* Problem to work on
According to the passage on the data analytics workflow, which tool is located at the end of workflow 200?

FIG. 2A shows an example of a data analytics workflow 200 employing the data aggregation techniques for optimized caching and efficient processing. In some cases, the data analytics workflow 200 is created using the visual workflow environment supported by a GUI of the data analytics system 140 (shown in FIG. 1). The visual workflow environment enables a set of drag and drop tools that may eliminate the need for coding and complex formulas that can be involved in some existing workflow creating techniques. In some cases, the workflow 200 can be created as a document expressed in terms of constraints on the structure and content of documents of that type, such as an extensible markup language (XML) document. The data analytics workflow 200 can be executed by a computer device of the data analytics system 140. In some implementations, the data analytics workflow 200 can be deployed to another computer device that may be communicatively connected, via a network, to the data analytics system 140 for execution thereon.

The data analytics workflow 200 can include a series of tools that perform specific processing operations or data analytics function. As a general example, a workflow can include tools implementing various data analytics functions including, but not limited to: input/output; preparation; join; predictive; spatial; investigation; and parse and transform operations. Implementing a workflow 200 can involve defining, executing, and automating a data analytics process, where a data is passed to each tool in the workflow, and each tool respectively performs the associated processing operation on the received data. According to the data aggregation techniques, a data record including an aggregated group of individual data records, can be passed through the tools of workflow 200, which can allow for the individual processing operations to operate more efficiently on the data. The described data aggregation techniques can increase the speed of developing and running workflows, even with processing large amounts of data. The workflow 200 can define, or otherwise structure, a repeatable series of operations, specifying an operational sequence of the specified tools. In some cases, the tools included in a workflow are performed in a linear order. In other cases, more tools can execute in parallel, enabling both the lower and upper portions of workflow 200, for example, to execute simultaneously.

As illustrated, the workflow 200 can include input/output tools, illustrated as input tools 205, 206 and browse tool 230, which function to access data records from particular locations, such as on a local desktop, in a relational database, in the cloud, or third-party systems, and then deliver that data, as output, to a wide variety of formats and sources. Input tools 205, 206 are shown as the initiating operations performed at the start of workflow 200. As an example, input tools 205, 206 can be used to bring data into the module from a selected file or connecting to a database (optionally, using a query) and subsequently provide the data records as input into the remaining tools of the workflow 200. Browse tool 230, located at the end of the workflow 200, can receive the output resulting from execution of each of the upstream tools that are passed by the data records entering the workflow 200. In an example, the browse tool 230 can add one or more points in the data stream to review and verify the data, such as at the end of the data analytics workflow 200 in order to verify results from the executed tools, or processing operations.

* Provided material
Relaxed point defects in VIn3O6 (Ia-3)

Each is one defect in a periodic cell, named by the atoms that it adds and removes. Nearby atoms may have rearranged, and its site needn't be the most stable one. Unless it was free, the lattice is the bulk crystal's, which may come from another functional.

One V vacancy (In24O48V7, net moment 1 μB), relaxed in r2SCAN+U:
79
Lattice="0 0 -9.9844 0 9.9844 0 9.9844 0 0" pbc="T T T"
In 7.496 0.358 -9.957
In 2.515 4.656 -9.965
In 7.556 5.338 -9.981
In 4.973 2.476 -9.648
In 0.027 7.495 -9.626
O 3.721 0.918 -9.073
O 0.912 3.721 -9.066
O 8.412 8.791 -8.85
O 6.861 3.722 -8.759
O 1.653 6.273 -8.791
O 6.209 6.588 -8.788
O 8.852 1.618 -8.737
O 4.074 4.081 -8.714
O 3.767 8.116 -8.714
O 1.247 8.852 -8.366
O 6.273 1.193 -8.332
O 8.81 6.2 -8.336
In 4.656 0.019 -7.469
V 7.488 2.496 -7.488
In 0.336 4.973 -7.508
In 5.364 5.019 -7.481
V 2.496 7.488 -7.488
V 7.488 7.488 -7.488
In 9.612 9.957 -7.495
O 8.704 3.8 -6.645
O 3.745 6.125 -6.61
O 6.167 8.776 -6.641
O 0.918 0.911 -6.263
O 1.225 6.861 -6.263
O 8.116 1.271 -6.218
O 6.125 3.374 -6.24
O 8.767 8.389 -6.189
O 3.34 8.704 -6.185
O 6.564 6.186 -6.126
O 4.081 1.271 -5.91
O 1.271 4.074 -5.904
In 4.965 7.481 -5.35
In 0.019 2.516 -5.328
In 2.477 0.336 -5.011
In 7.481 4.634 -5.019
In 2.503 5.365 -4.966
In 7.421 9.639 -4.996
In 5.019 2.504 -4.62
In 0.004 7.555 -4.646
O 3.373 3.745 -3.859
O 8.39 6.204 -3.861
O 6.589 1.199 -3.775
O 8.775 3.343 -3.818
O 3.858 6.565 -3.799
O 6.122 8.391 -3.779
O 1.648 8.81 -3.784
O 1.193 1.653 -3.711
O 6.184 3.859 -3.421
O 1.197 6.209 -3.397
O 8.771 8.853 -3.397
O 3.722 1.226 -3.124
In 9.638 4.988 -2.564
In 0.358 0.027 -2.489
V 2.496 2.496 -2.496
V 7.488 2.496 -2.496
In 4.634 4.965 -2.503
V 2.496 7.488 -2.496
V 7.488 7.488 -2.496
In 5.338 0.004 -2.429
O 1.27 3.766 -1.868
O 8.792 1.133 -1.571
O 6.206 6.124 -1.595
O 3.795 8.768 -1.595
O 3.799 3.339 -1.281
O 6.201 1.649 -1.174
O 8.388 3.794 -1.217
O 3.344 6.166 -1.208
O 8.854 6.586 -1.213
O 1.134 8.411 -1.194
O 1.619 1.247 -1.133
O 6.587 8.772 -1.131
In 9.958 2.488 -0.372
In 4.989 7.421 -0.346
In 2.489 9.612 -0.027

Relaxed structures: RuPtGeSi

Films of RuPtGeSi with (001) faces were cut to different thicknesses. Each has the bulk's composition, and bare surfaces. Indices refer to the conventional cell of the ordered crystal (P21). The in-plane lattice was held at the bulk's, and all atoms relaxed.

The (001) surface of RuPtGeSi (P21), 4.9 Å film, relaxed in PBE (VASP):
8
Lattice="4.831 0 0 0 4.8654 0 0 0 16.3944" pbc="T T F"
Ge 1.549 4.257 6.498
Ru 0.851 1.866 6.735
Si 3.284 2.035 7.434
Pt 3.978 4.504 7.37
Pt 1.563 0.201 9.025
Si 0.869 2.669 8.961
Ru 3.266 2.838 9.659
Ge 3.964 0.447 9.896

The (001) surface of RuPtGeSi (P21), 9.8 Å film, relaxed in PBE (VASP):
16
Lattice="4.831 0 0 0 4.8654 0 0 0 21.2854" pbc="T T F"
Ge 1.467 4.303 6.412
Ru 0.764 1.932 6.798
Pt 3.915 4.461 7.263
Si 3.22 2.076 7.475
Pt 1.704 0.274 8.91
Si 0.862 2.74 9.03
Ge 4.135 0.385 9.807
Ru 3.258 2.863 9.882
Ru 0.842 1.761 11.403
Ge 1.719 4.239 11.479
Si 3.277 1.884 12.256
Pt 4.119 4.35 12.376
Si 0.805 2.548 13.81
Pt 1.5 0.163 14.023
Ru 3.179 2.692 14.487
Ge 3.882 0.321 14.874

The (001) surface of RuPtGeSi (P21), 14.7 Å film, relaxed in PBE (VASP):
24
Lattice="4.831 0 0 0 4.8654 0 0 0 26.1764" pbc="T T F"
Ge 1.48 4.277 6.422
Ru 0.764 1.9 6.766
Pt 3.935 4.43 7.337
Si 3.211 2.042 7.458
Pt 1.653 0.262 8.914
Si 0.837 2.711 9
Ge 4.085 0.418 9.84
Ru 3.231 2.862 9.859
Ru 0.8 1.801 11.449
Ge 1.659 4.23 11.398
Si 3.24 1.929 12.305
Pt 4.09 4.299 12.352
Pt 1.675 0.245 13.825
Si 0.824 2.614 13.872
Ru 3.216 2.742 14.728
Ge 4.075 0.313 14.778
Ru 0.816 1.681 16.318
Ge 1.67 4.126 16.336
Si 3.252 1.833 17.176
Pt 4.068 4.281 17.263
Si 0.796 2.502 18.718
Pt 1.52 0.114 18.839
Ru 3.179 2.643 19.41
Ge 3.895 0.266 19.754

Relaxed structures: Cu

Biaxial strain was applied to pure Cu in the (001) plane. Positive strain is tensile. The atoms and the rest of the lattice relaxed, so that the only stress is the imposed one.

Cu (Fm-3m), +0.75% biaxial strain in the (001) plane, relaxed in PBEsol (our DFT code):
{"group": "I4/mmm", "cell": {"a": 2.538, "c": 3.521}, "sites": [["Cu", "2a", 0, 0, 0]]}

Cu (Fm-3m), +0.75% biaxial strain in the (001) plane, relaxed in PBE (VASP):
{"group": "I4/mmm", "cell": {"a": 2.589, "c": 3.591}, "sites": [["Cu", "2a", 0, 0, 0]]}

Cu (Fm-3m), +0.75% biaxial strain in the (001) plane, relaxed in r2SCAN (our DFT code):
{"group": "I4/mmm", "cell": {"a": 2.547, "c": 3.535}, "sites": [["Cu", "2a", 0, 0, 0]]}

Cu (Fm-3m), +0.75% biaxial strain in the (001) plane, relaxed in RPBE (SIESTA):
{"group": "I4/mmm", "cell": {"a": 2.617, "c": 3.631}, "sites": [["Cu", "2a", 0, 0, 0]]}

Cu (Fm-3m), +1.5% biaxial strain in the (001) plane, relaxed in PBEsol (our DFT code):
{"group": "I4/mmm", "cell": {"a": 2.557, "c": 3.481}, "sites": [["Cu", "2a", 0, 0, 0]]}

Cu (Fm-3m), +1.5% biaxial strain in the (001) plane, relaxed in PBE (VASP):
{"group": "I4/mmm", "cell": {"a": 2.608, "c": 3.55}, "sites": [["Cu", "2a", 0, 0, 0]]}

Cu (Fm-3m), +1.5% biaxial strain in the (001) plane, relaxed in r2SCAN (our DFT code):
{"group": "I4/mmm", "cell": {"a": 2.566, "c": 3.495}, "sites": [["Cu", "2a", 0, 0, 0]]}

Cu (Fm-3m), +1.5% biaxial strain in the (001) plane, relaxed in RPBE (SIESTA):
{"group": "I4/mmm", "cell": {"a": 2.637, "c": 3.587}, "sites": [["Cu", "2a", 0, 0, 0]]}

Cu (Fm-3m), +2.25% biaxial strain in the (001) plane, relaxed in PBEsol (our DFT code):
{"group": "I4/mmm", "cell": {"a": 2.576, "c": 3.44}, "sites": [["Cu", "2a", 0, 0, 0]]}

Cu (Fm-3m), +2.25% biaxial strain in the (001) plane, relaxed in PBE (VASP):
{"group": "I4/mmm", "cell": {"a": 2.628, "c": 3.506}, "sites": [["Cu", "2a", 0, 0, 0]]}

Cu (Fm-3m), +2.25% biaxial strain in the (001) plane, relaxed in r2SCAN (our DFT code):
{"group": "I4/mmm", "cell": {"a": 2.585, "c": 3.451}, "sites": [["Cu", "2a", 0, 0, 0]]}

Cu (Fm-3m), +2.25% biaxial strain in the (001) plane, relaxed in RPBE (SIESTA):
{"group": "I4/mmm", "cell": {"a": 2.656, "c": 3.534}, "sites": [["Cu", "2a", 0, 0, 0]]}

Cu (Fm-3m), +2.25% biaxial strain in the (001) plane, other dimensions held, relaxed in PBEsol (our DFT code):
{"group": "I4/mmm", "cell": {"a": 2.576, "c": 3.563}, "sites": [["Cu", "2a", 0, 0, 0]]}

Cu (Fm-3m), +2.25% biaxial strain in the (001) plane, other dimensions held, relaxed in PBE (VASP):
{"group": "I4/mmm", "cell": {"a": 2.628, "c": 3.634}, "sites": [["Cu", "2a", 0, 0, 0]]}

Cu (Fm-3m), +2.25% biaxial strain in the (001) plane, other dimensions held, relaxed in r2SCAN (our DFT code):
{"group": "I4/mmm", "cell": {"a": 2.585, "c": 3.576}, "sites": [["Cu", "2a", 0, 0, 0]]}

Cu (Fm-3m), +2.25% biaxial strain in the (001) plane, other dimensions held, relaxed in RPBE (SIESTA):
{"group": "I4/mmm", "cell": {"a": 2.656, "c": 3.674}, "sites": [["Cu", "2a", 0, 0, 0]]}
Relaxed structures: Fm-3m NaCl(100) on I41/a BaMoO4(001)

2 cells of NaCl(100) on 1 of BaMoO4(001), with [010] along [100]; the film is strained by +0.7% and +0.7% in the plane and +0.0% along its normal. The learned potential PET-MAD placed the film on the substrate, for up to three pairs of terminations. DFT then relaxed up to 6 Å on each side of the interface, with the rest of the substrate held and the rest of the film rigid, and the same atoms of each slab alone.

The interface (6 Ba, 14 Cl, 6 Mo, 14 Na and 24 O atoms), relaxed in r2SCAN+rVV10:
64
Lattice="5.5882 0 0 0 5.5882 0 0 0 50.4" pbc="T T F"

* Exercise response
Browse tool 230.